Building Upgrade Finance has been passed into law in South Australia, which means there’s another tool in the arsenal for Adelaide to go carbon neutral.

The Local Government (Building Upgrade Agreements) Amendment Bill 2015 will allow building upgrade finance – or Environmental Upgrade Agreements – to be used by commercial property owners to retrofit their properties.
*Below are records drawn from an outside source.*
First-principles data

AlGaO3 [R3c], +1% uniaxial strain along [0001]; DFT-PBEsol; calculated energy band gap: 3.83 eV [observed: AlGaO3 (alloy, R-3c): band gap 6.45 eV (film, XPS energy-loss onset)]
CuGaW<sub>2</sub>O<sub>8</sub> [P2], ε<sub>biax</sub> = +3% in the (001) plane; DFT-r2SCAN; calculated energy band gap: 0.70 eV
KLaHfBiO<sub>6</sub> [F-43m]; DFT-PBEsol; calculated energy band gap: 0.00 eV
RuTi<sub>2</sub> [Fm-3m]; DFT-PBEsol; calculated energy band gap: 0.00 eV
B3 AlP; rSCAN; calculated energy band gap: 1.92 eV [observed: band gap 2.45 eV (zincblende, 298 K, indirect)]
IrPtCo<sub>2</sub>Cu<sub>2</sub> [P3m1], +1.5% uniaxial strain parallel to [0001]; DFT-PBEsol; calculated energy band gap: 0.00 eV
TiNiAl<sub>2</sub> [P3m1]; PW91; calculated energy band gap: 0.00 eV
SrCu<sub>2</sub>O<sub>3</sub> [Cmmm], under 1.5 GPa; DFT (LDA); calculated energy band gap: 0.00 eV
W3MoO12 [I4mm], +2.4% biaxial strain in the (001) plane; DFT-PBE; calculated energy band gap: 0.33 eV
BaAg<sub>2</sub>Se<sub>2</sub> [I4/mmm], ε<sub>biax</sub> = -1% in the (001) plane; WC; calculated energy band gap: 0.53 eV
Sr<sub>2</sub>HfZrO<sub>6</sub> [I4/m]; DFT-PBEsol; calculated energy band gap: 3.74 eV
Cd<sub>2</sub>Zn<sub>3</sub>Se<sub>2</sub>Te<sub>3</sub> [R3m], using the Mg<sub>2</sub>Zn<sub>3</sub>Se<sub>2</sub>Te<sub>3</sub> cell parameters; DFT-r2SCAN; calculated energy band gap: 0.71 eV
RbLaTiNbO6 [F-43m]; DFT-PBE; calculated energy band gap: 0.00 eV
WMoSe<sub>4</sub>, 2D slab, in-plane strain: +0.8%, biaxial; GFN1-xTB (tight binding); calculated energy band gap: 1.54 eV
PbSrZrSnO<sub>6</sub> [P4/mmm]; optB88-vdW; calculated energy band gap: 2.07 eV
Pb2ZrTiO6 [Pmm2]; DFT-HSE06; calculated energy band gap: 3.68 eV
ScNaF<sub>4</sub> [R-3m], +2.4% uniaxial strain parallel to [0001]; GW (G₀W₀@PBE); calculated energy band gap: 10.45 eV
WMo<sub>2</sub>S<sub>6</sub> [Cm], +0.75% uniaxial strain parallel to [010]; PBE+D3(BJ); calculated energy band gap: 0.80 eV
2H-CuGaO<sub>2</sub> [P6<sub>3</sub>/mmc]; DFT-HSE06; calculated energy band gap: 2.43 eV [observed: CuGaO2 (delafossite): optical gap 3.6 eV (direct absorption edge)]
GeSi<sub>3</sub>C<sub>3</sub>Sn [Pm], ε<sub>biax</sub> = -2.4% in the (010) plane; WC; calculated energy band gap: 0.00 eV
MgZnHf<sub>2</sub>O<sub>6</sub> [Pmc2<sub>1</sub>]; DFT-PBE; calculated energy band gap: 3.54 eV
Na<sub>2</sub>Ge<sub>2</sub>Se<sub>5</sub> [Cmcm]; DFT-HSE06; calculated energy band gap: 2.65 eV
CuAlCr<sub>4</sub>S<sub>8</sub> [F-43m], +2% (111) biaxial strain, out-of-plane dimension fixed; DFT-PBEsol; calculated energy band gap: 0.00 eV
Hf<sub>2</sub>V [P-3m1], ε<sub>biax</sub> = -2% in the (0001) plane; DFT-r2SCAN; calculated energy band gap: 0.00 eV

Simulation summary

Task: estimate the r²SCAN result for Y2MnRuSi2 (space group P-4m2).
Answer: mean net atomic charge of Y from Bader analysis 1.52 e, mean net atomic charge of Mn from Bader analysis 0.41 e, mean net atomic charge of Ru from Bader analysis -1.04 e and mean net atomic charge of Si from Bader analysis -1.21 e

Task: estimate the r²SCAN result for Pt8Ge (space group I4/mmm).
Answer: mean net atomic charge of Pt from Bader analysis -0.11 e and mean net atomic charge of Ge from Bader analysis 0.86 e

Task: estimate the r2SCAN+U result for Na2MnGeO4 (space group Pc).
Answer: mean net atomic charge of Na from Bader analysis 0.87 e, mean net atomic charge of Mn from Bader analysis 1.47 e, mean net atomic charge of Ge from Bader analysis 2.41 e and mean net atomic charge of O from Bader analysis -1.41 e

Q: What does r²SCAN give for Au2PdIn (space group F-43m)?
A: The mean net atomic charge of Au from Bader analysis is -0.32 e, the mean net atomic charge of Pd from Bader analysis is -0.24 e and the mean net atomic charge of In from Bader analysis is 0.88 e.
{"compound": "In2BiAs", "space_group": "#122", "method": "r2SCAN+rVV10", "band centre from the Fermi level (filled shells, Bi 6p) [eV]": -2.34, "electrons per atom (filled shells, As 4s)": 1.5, "band centre from the Fermi level (filled shells, As 4s) [eV]": -11.04, "electrons per atom (filled shells, As 4p)": 3.7, "band centre from the Fermi level (filled shells, As 4p) [eV]": -3.04}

At the DFT-PBEsol level, a (11-20) slab of trigonal barium calcium fluoride Ba2CaF6 (#164) (8.5 Å film) shows a mean distance to the closest neighbouring atom of 2.410 Å, a height difference between the highest and lowest nuclei in the film of 6.447 Å and a minimum atomic pair distance r_min of 2.236 Å.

First-principles data

r²SCAN+rVV10 run on SrN2O6 (110) [Pa-3]/AgAlTe2 (110) [I-42d] stack finished: work of separation = 0.336 J/m², shortest distance across = 1.89 Å, interface dipole = -0.806 eV
r²SCAN+rVV10 run on Al (100) [Fm-3m]/Mo3Al2C (100) [P4132] stack, fit 4 finished: work of separation = 3.64 J/m², shortest distance across = 1.95 Å, contact potential = 0.0584 eV
r²SCAN+rVV10 run on WB2 (0001) [P63/mmc]/LuNbO4 (110) [C2/c] stack (remark: this method failed a lab check: work of separation) finished: work of separation = 1.35 J/m²
r²SCAN+rVV10 run on AgTaF6 (001) [P42/mcm]/BN (100) [F-43m] stack finished: work of separation = 0.722 J/m², shortest distance across = 1.52 Å, interface dipole = -0.725 eV
DFT (r2SCAN) run on tetragonal SrCd4Sn2 [No. 136] finished: magnetic moment = 0.0 μB per atom
r²SCAN+rVV10 run on ZrSiS (001) [P4/nmm]/CaCN2 (01-12) [R-3m] stack (remark: this method failed a lab check: work of separation) finished: work of separation = 0.708 J/m²
r²SCAN with HSE06 band edges run on Er3Si5 on InAlP2(001) (remark: this method failed a lab check: a barrier's change between two contacts on one III–V crystal; this method failed a lab check: a barrier's change between two nitrides or other such compounds on Si or Ge; 4f levels left out) finished: electron barrier = 1.26 eV, hole barrier = 0.971 eV
DFT (r2SCAN) run on CaLa5Se8 [I-4] finished: density = 6.05 g/cm³, energy above competing phases = 18 meV/atom, cohesive energy = 5.31 eV/atom, states at Fermi level = 0.58 per eV per atom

Calculated properties

Calculations on a neutral As vacancy in In2NAs (space group R3m) (52-atom cell, from the pure elements) with DFT-r2SCAN yield a formation energy of 0.11 eV.
With HSE06@PBE, we obtain for a (100)-oriented orthorhombic GeSiO$_{4}$ surface (space group Cmmm) (15.2-Å-thick slab) an electron affinity of 4.53 eV.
Computed values

Crystal, Space group, Case, experiment, Method, Remark, Result
Al1 Ga3 N4, Pm, "point defect Si_Ga (site 1 of 3), sublattice concentration 1/12", -, PBEsol, -, unit-cell parameter a 5.155 angstrom; cell parameter along the b axis 3.161 angstrom; length of lattice vector c 5.469 angstrom; average distance from the dopant site to its 4 nearest neighbors 1.781 angstrom; relative change in volume per atom 0.040 %
Hf1 S4 Sn1, P2/m, -, -, r²SCAN+D3(BJ), -, average distance from S to its 3 nearest neighbors 2.559 angstrom
L12 PdAu₃, Pm-3m, -, -, PBE, doubtful, D(E) averaged from about 0.2 eV below to about 0.2 eV above E_F 0.316 states/eV per atom
InSb (indium antimonide), -, "(110) slab, t_film = 9.1 Å", "electron affinity 4.59 eV (single crystal, (110) face, photoelectric threshold minus gap)", HSE06, -, conduction band minimum below the vacuum level 3.57 eV
MoSeS (molybdenum sulfide selenide), -, isolated sheet, -, LDA, -, conduction band minimum below the vacuum level 4.07 eV
Al1 Ga2 In1 P4(010) surface, Cm, t_film = 5.9 Å, -, PBE, -, VBM depth below vacuum 5.46 eV
S1 Se1 W1, -, "point defect Br_S in a sheet, sublattice concentration 1/12", -, PET-OMat-S (machine-learned potential), -, substitution energy E_sub 1.16 eV
CdSb-type zinc monoantimonide(001) surface, -, t_film = 12.3 Å, -, MACE-MPA-0 (machine-learned potential), -, surface energy σ 0.31 J m⁻²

The mechanism allows access to cheap finance from banks for upgrade activities, with loans repaid through increases to council rates, which are generally offset by cheaper energy bills.

SA Climate Change Minister Ian Hunter said the legislation would overcome the barriers to retrofitting commercial buildings and lead to significant economic activity, job creation and emission reductions.

“This bill has the potential to create hundreds – if not thousands – of important jobs and free up more than half a billion dollars in potential CBD capital investment,” Mr Hunter said.

“It clears the way for building owners to begin revitalising our ageing building stock, which will have the added benefit of advancing our plans for Adelaide to become the world’s first carbon neutral city.

He said building upgrades could reduce operating costs, increase yields, help attract and retain tenants, and improve asset values.

“Benefits to tenants include net reductions in operating costs, improved indoor amenity, staff productivity and contributions towards corporate social responsibility goals – not to mention greenhouse gas savings of up to 32 per cent.”

The news was welcomed by the Property Council, whose SA executive director Daniel Gannon said building upgrade finance offered a number of benefits over traditional forms of finance.

“The potential is limitless and could be applied to offices, shopping centres, hotels, healthcare facilities, university buildings, factories and warehouses,” he said.

Local Government Association chief executive Matt Pinnegar said the bill would also benefit council ratepayers.

“The local council’s participation in the mechanism could attract investment in its area, facilitate upgrades of ageing building stock, revitalise the urban environment, reduce emissions and deliver economic benefits,” he said.

“We see this very much as a win-win for councils, landlords and tenants.”

Building upgrade finance, however, has seen generally slow take-up in other states. Potential roadblocks include that owners of low-grade commercial offices, and property that is privately owned, typically have poor understanding of and engagement with sustainability initiatives, or little motivation to undergo upgrades.

The latest 1200 Buildings survey in Melbourne found that 29 per cent of respondents were not interested in using environmental upgrade finance, while 14 per cent did not know. However, 30 per cent were “quite” or “very” interested, and 27 per cent were “a little interested”.